Except it didn’t, really. Frances Moore Lappé made a strong argument and it sure seemed like she was probably right and all, but well, you know, most of us liked being meat-and-potatoes people. That’s why people my age first encountered Diet for a Small Planet in used book stores, every one of which seemed to have several copies. Lappé used the profits from her best-seller to start a nonprofit, Food First, which advocates for sustainable solutions to hunger.

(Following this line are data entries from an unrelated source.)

Calculated properties

## HfRuFeGa in F-43m, (110) surface, 8.6 Å film
HSE06 hybrid DFT results
computed band gap E<sub>g</sub>: 0.00 eV

## Th<sub>2</sub>NSbO(100) surface in I-4m2, 6.0 Å film
SCAN+rVV10 results
computed band gap E<sub>g</sub>: 0.00 eV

In 2010, Lappé’s daughter Anna published an updated take on her mother’s theme: Diet for a Hot Planet, examining the links between our diets, industrial agriculture, and climate change. It’s a bit too pep-rally-ish — This’ll be easy! We can solve climate change by virtuous personal consumer choices! — but, like the original, it was regarded as a basically sound and compelling argument for changes we’d prefer not to make. We won’t need another such book 40 years from now because by then circumstances will have compelled us to make those changes whether we like it or not.

Lenny Dykstra turns 57 today, which means he’s now one year even more too old to be crudely hitting on college girls at Smokey Joe’s in Radnor. (True story: Game of “I Never” years ago, back before they tore down Smokey Joe’s in the late ’90s. Somebody says, “Never have I ever been hit on by Lenny Dykstra at a bar.” Six of my friends take a drink.)

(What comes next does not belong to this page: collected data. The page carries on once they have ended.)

DFT results

Q: What does hybrid DFT (HSE06) give for hexagonal Rb3V2Cl9 in P63/mmc, no. 194?
A: The theoretical band gap is 2.34 eV.

Q: What does DFT (r2SCAN) give for cubic Ru2HfGe in Fm-3m, no. 225?
A: The interband ε2 (3 eV) is 16 and the interband ε2 (5 eV) is 24.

Calculated properties

| Formula | Space group | Case | Functional | Calculated band gap [eV] | experiment |
|---|---|---|---|---|---|
| Hg2GeTe4 | I-4 | - | r2SCAN+rVV10 | 0.45 | band gap = 0.4 eV (polycrystal, Goldsmid-Sharp estimate from the measured Seebeck maximum) |
| BaSrAgAuO4 | P-1 | - | r²SCAN | 0.97 | - |
| anti-ReO3 copper(I) nitride | - | -1.5% uniaxial strain along [111] | HSE06 | 0.87 | unstrained Cu3N (anti-ReO3, Pm-3m): optical gap = 1.92 eV (UV-vis absorption) |
| hafnium disulfide (HfS2) | Fd-3m | - | N12-SX | 1.44 | HfS2 (P-3m1): band gap = 1.96 eV (n-type) |
| NaAgPo | P4/nmm | - | M06-SX | 0.37 | - |
| Tl2PbI4 | C2/m | - | GGA-PBEsol | 1.97 | - |
| Zr2CN | P4mm | - | SCAN | 0.00 | - |
| Ba2LuAgO4 | P4/mmm | - | DD-r2SCANH | 3.62 | - |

It’s the birthday of E.L. Konigsburg and of Vince Gilligan — two storytellers whose stories are worth hearing.*

Laura Dern was born 53 years ago today. She won an Academy Award last night, and thus will have her picture on the front page of the first edition of every East Coast newspaper for her birthday, but I’m not sure an Oscar can compete with the honors she was given at the Spirit Awards the night before.

Here’s Academy Award-winner Laura Dern with a classic demonstration of Spielberg Face:

Bertolt Brecht was born February 10, 1898. If you, too, are a child of the ’90s, you may relate to this:

As one who comes …

As one who comes to the counter with an important letter after office hours: the counter is already closed.
As one who tries to warn the city of a flood: but he speaks a different language: he is not understood.
As a beggar who knocks on a door for the fifth time, where he has received food four times before: the fifth time he goes hungry.
As one whose blood flows from a wound as he waits for a doctor: the blood goes on flowing.

So we come and report that we have suffered misdeeds.

When it was reported for the first time that our friends were slowly being slaughtered, there was a cry of horror. One hundred had been killed.
But when a thousand had been killed and there was no end to the slaughter, silence descended.

When the misdeeds come as the rain falls, then no one any longer cries halt.

When the crimes pile up, they become invisible.
When the suffering becomes unbearable, the screams are no longer heard.
The screams too fall like the summer rain.

Talk amongst yourselves.

– – – – – – – – – – – –

* Now my brain is doing this:

“You know. You all know exactly who I am. Say my name.”

“Frankweiler.”

“You’re goddamn right.”

** The lead actor/actress awards are usually too late for Eastern time zone papers to get pics of the winners for the first edition, so it’s usually a picture of the winners in the supporting categories, which are given earlier in the evening.